In an effort to encourage condominium development and expand homeownership opportunities, Washington recently enacted HB 2304. The legislation seeks to reduce liability-related barriers that increase the cost and risk of condominium development. Specifically, HB 2304 expands the types of condominium projects eligible to use the 2-10 warranty framework instead of the implied warranties otherwise required under Washington law.
Why the Reform?
HB 2304 builds on Washington's earlier efforts to reform condominium liability laws. In 2025, the Legislature enacted HB 1403, which first allowed certain condominium developers to use the 2-10 warranty framework as an alternative to the implied warranties otherwise required under the Washington Uniform Common Interest Ownership Act (WUCIOA). However, that option was available only for a limited category of smaller condominium projects—generally those containing 12 or fewer units and meeting certain height restrictions. HB 2304 expands eligibility by making the alternative warranty option available to additional four-story condominium projects that meet the statutory requirements.

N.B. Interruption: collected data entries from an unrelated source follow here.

DFT results

Task: estimate the optPBE-vdW result for Co5Ni3B4 in Amm2 (remark: doubtful: it includes the strain energy of another functional's geometry).
Answer: ΔH_f -0.19 eV/atom

Q: What does r2SCAN+SOC give for AuSb in Fm-3m, #225?
A: The mean density of states in a window of roughly ±0.2 eV centred on E_F is 0.461 states/eV per atom and the mean Fermi speed is 12.77 10⁵ m/s.

Q: What does PBEsol+DMFT give for CrMn₂Ni in Fm-3m, #225?
A: The maximum dynamically screened moment of a d shell in the paramagnetic state is 1.844 Bohr magnetons, the maximum equal-time d-shell moment is 2.658 Bohr magnetons and the quasiparticle mass renormalization is 3.235.

Task: estimate the r²SCAN result for the (10-10) TaCrAlC surface in P6₃mc, #186 (7.7 Å thick film).
Answer: mean nearest-neighbour (NN) spacing 2.188 Å, vertical distance between the film's topmost and bottommost nuclei 6.898 Å and shortest interatomic contact 1.938 Å

Q: What does r²SCAN give for a neutral Li_Y center in Li₂LaYTe₄ in P2/m, #10 (calculated in a cell of 32 atoms) (remark: doubtful: the moment doesn't fit the electron count, so bands are partly filled on this k-mesh)?
A: The total spin magnetic moment of the cell is 0.987 Bohr magnetons and the maximum atom-resolved spin moment is 0.116 Bohr magnetons.

Task: estimate the optB86b-vdW result for the (101) NbNi₄Al₅ surface in P4/mmm, #123 (8.4 Å thick film).
Answer: calculated VBM–CBM gap 0.00 eV

Q: What does MS2 give for a Sc_Nb center in 1T-niobium(IV) selenide (25% Sc doping)?
A: The mean density of states in a window of roughly ±0.4 eV centred on E_F is 0.421 states/eV per atom.

Q: What does PET-OMat-S (machine-learned potential) give for FeCo3Pt2Ni6 in Immm?
A: The isotropic shear modulus μ (Hill approximation) is 87.81 GPa, the E_Hill is 227.0 GPa, the highest phonon frequency at q = 0 for the cell used in the calculation is 255.4 cm⁻¹, the energy of mixing ΔE_mix (reference states: FePt₅Ni₆ and FeCo₅Ni₆, both in space group Immm) is -3.182 meV atom⁻¹, the Poisson's ratio (Hill) is 0.293 and the polycrystalline longitudinal elastic wave velocity v_l is 5.116 km/s.

Q: What does r2SCAN+D3(BJ)-ATM give for a neutral v_Rh center (site 3 of 3) in Rh₅Sn in Cmmm, #65 (36-atom cell, Rh-rich growth conditions)?
A: The energy of formation is 1.72 eV.

Q: What does r²SCAN give for an As_N center (site 2 of 8) in In₅Ga₂AlN₈ in P3m1, #156 (1 out of 24)?
A: The ΔE_sub is 1.84 eV.

Q: What does r²SCAN give for a Ta_Ca center in K2NiF4-type calcium orthosilicate (1 out of 10)?
A: The calculated widest band gap in the vicinity of the Fermi level is 2.836 eV and the calculated E_gap (HOMO-LUMO) is 1.043 eV.

Task: estimate the PBEsol result for the (100) Ca₂MgPd₂ surface in Immm, #71 (6.5 Å thick film).
Answer: specific surface energy 1.02 J m-2

Task: estimate the r2SCAN+rVV10 result for a sheet of CaSn2S5 in Pmmn (1 layer).
Answer: harmonic mean of the directional hole effective masses 0.672 m0

Q: What does r2SCAN+rVV10 give for copper(II) metasilicate in Pmma, #51 (remark: not the ground state)?
A: The maximum atom-resolved spin moment is 0.723 Bohr magnetons.

Q: What does vdW-DF3-opt1 give for HfWC in P31m?
A: The mean density of states in a window of roughly ±0.4 eV centred on E_F is 0.479 states/eV per atom.

Q: What does PBEsol give for the (11-20) GaB₂P₂Sb surface in P3m1, #156 (5.4 Å thick film)?
A: The specific surface energy is 0.94 J m-2.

WUCIOA, codified in Chapter 64.90 RCW, establishes the statutory framework governing Washington common interest communities, including the implied warranties applicable to newly created condominium projects. These recent reforms respond to longstanding concerns that uncertainty surrounding those implied warranties, litigation exposure, and insurance costs has discouraged condominium development. As a result, many developers have favored apartment projects over condominiums, despite continued demand for entry-level homeownership opportunities.
Building on HB 1403
By expanding the availability of the 2-10 warranty framework to include additional qualifying four-story condominium projects, the Legislature hopes to encourage additional condominium development while maintaining meaningful consumer protections.
Unlike the implied warranties established under WUCIOA, the 2-10 warranty is an express warranty backed by warranty insurance, providing defined coverage for qualifying projects. Although purchasers continue to have legal remedies when appropriate, the alternative warranty framework may provide developers with greater certainty regarding warranty obligations and insurance coverage.
Expanding eligibility to four-story buildings may create new opportunities for smaller condominium developments. Allowing these projects to utilize the 2-10 warranty framework may make them more attractive to developers considering for-sale condominium projects.

What Does This Mean for Developers?
Developers considering smaller condominium projects should evaluate whether the expanded warranty framework creates opportunities that may not have existed under prior law. While HB 2304 does not eliminate construction-defect liability or implied warranty protections in every circumstance, it expands the availability of an alternative warranty option that may provide a more predictable framework for managing risk.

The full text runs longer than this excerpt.